A Mortgage guarantee is basically a guarantee provided by a mortgage guarantee company for repayment of an outstanding housing loan and interest accrued thereupon to the guaranteed amount to a creditor institution on the occurrence of a default by the borrower.

All mortgage guarantee companies are subject to the regulatory supervision of the RBI

The highlights of the latest mortgage guarantee guidelines released by RBI vide its notification dated 15th February, 2008 are as follows:

  1. Mortgage guarantee contracts are required to be tri-partite among the borrower, the creditor and the mortgage guarantee company in the nature of contracts of guarantee as per Indian Contract Act, 1872 and are also required to be irrevocable and unconditional. The guarantee obtained must be free from coercion, undue influence, fraud and misrepresentation.
  2. Mortgage guarantee contracts guarantee the repayment of the principal and interest outstanding in the housing loan account of the borrower, up to the amount of guarantee.
  3. Mortgage guarantee companies are not allowed to carry on insurance business of any nature.
  4. Every foreign investor intending to set-up a mortgage company requires prior approval of the Foreign Investment Promotion Board (FIPB).
  5. A mortgage guarantee company must have a minimum net owned fund of Rs. 1 Billion (US $ 25 Million) before commencing the business of providing mortgage guarantee and the same is subject to be reviewed for enhancement every 3 years.

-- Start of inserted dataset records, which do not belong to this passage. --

# Properties predicted by machine learning for known or invented materials (not simulated directly)

We ran ML-r2SCAN+rVV10 on Hf3Se2 in bilayer form (remark: this method failed a lab check) and found that its work of separation W_sep is 0.502 J m-2.
When V4Hf11SrS5 (Pn-3) is calculated with ML-r2SCAN+rVV10, the E_f is -0.79 eV per atom.
When the a-Si0.6Ca0.4O1.6/GaN interface is calculated with ML-r2SCAN with hybrid band edges (remark: a learned potential made the glass; this method failed a lab check), the CBM of Si0.6Ca0.4O1.6 relative to GaN is 3.10 eV.
We ran ML-DFT (r2SCAN) on the interface between Ru3Ir and a-SiO2 (remark: a learned potential made the glass) and found that its work of separation with slabs frozen at the interface geometry is 0.85 J m-2.
We ran ML-r2SCAN+rVV10 on BaCaAuSn (F-43m) (remark: without LO-TO splitting) and found that its highest-frequency Γ mode without LO–TO splitting is 136 cm⁻¹.
We ran ML-r2SCAN+rVV10 on the (001) surface of PdPb3Bi (C2/m) and found that its E_vac − E_F is 3.93 eV.
When the HgLiSiPS2(010) surface (C2221) is calculated with ML-DFT (r2SCAN), the IP is 5.87 eV.
When BiNaSe2 (R-3m) is calculated with ML-DFT (r2SCAN), the electronic contribution to the dielectric constant is 9.3.
We ran ML-DFT (r2SCAN) on Pt2Sn3Ge (Pn-3m) and found that its K_0 is 109 GPa.
When HgGa6Mg4Te14 (I-4) is calculated with ML-GW (G0W0 from r2SCAN), the predicted band gap E_g is 2.40 eV.
We ran ML-r2SCAN+rVV10 with HSE06 band edges on monoclinic Li3TaO4(001) covered by C49 ZrSi2(010) (remark: this method failed a lab check) and found that its Schottky barrier to the conduction band is 1.53 eV.
We ran ML-r2SCAN with HSE06 band edges on a PdSn/AlN(10-10) stack (remark: this method failed a lab check) and found that its Schottky barrier to the conduction band is 3.02 eV.
When an Ag(111) coating on C40-type TaSi2(11−21) is calculated with ML-r2SCAN+rVV10 (remark: this method failed a lab check), the W_sep is 2.23 J m-2.
We ran ML-r2SCAN+rVV10 with HSE06 band edges on tetragonal CuInSe2(110) covered by tetragonal CuGaTe2(110) and found that its VBM of CuGaTe2 relative to CuInSe2 is 0.41 eV.
We ran ML-DFT (r2SCAN) on Nb2Ni2O7 (P-1) and found that its static k value is 16.0.
When Y3IrO7 (P21/m) is calculated with ML-hybrid DFT (HSE06), the predicted band gap E_g is 1.69 eV.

Mortgage Guarantee Companies are also required to maintain a capital adequacy ratio of (10%) of its aggregate risk weighted assets of on balance sheet and of risk adjusted value of off-balance sheet items or any other percentage that may be prescribed by the RBI for this purpose, from time to time.

Mortgage guarantee companies prior to offering mortgage guarantees are required to conduct a detailed due-diligence in order to satisfy itself :

  1. The validity of the security on the guaranteed loan.
  2. The credit worthiness of the borrower, title to the property and marketability of the property.
  3. That the creditor has verified the use of the land on which a house or residential property is constructed or proposed to be constructed.
  4. That the creditor has verified and obtained a copy of the permission obtained by the borrower from the proper authorities for the purpose of construction of the house; and
  5. That the loan granted by the creditor is not more than 90% of the value of the property.

It would be interesting to see how the Indian market accepts and adopts the RBI mortgage guarantee guidelines / regulations and whether similar insurance products would be introduced or not by the Indian Insurance Regulator in the near future.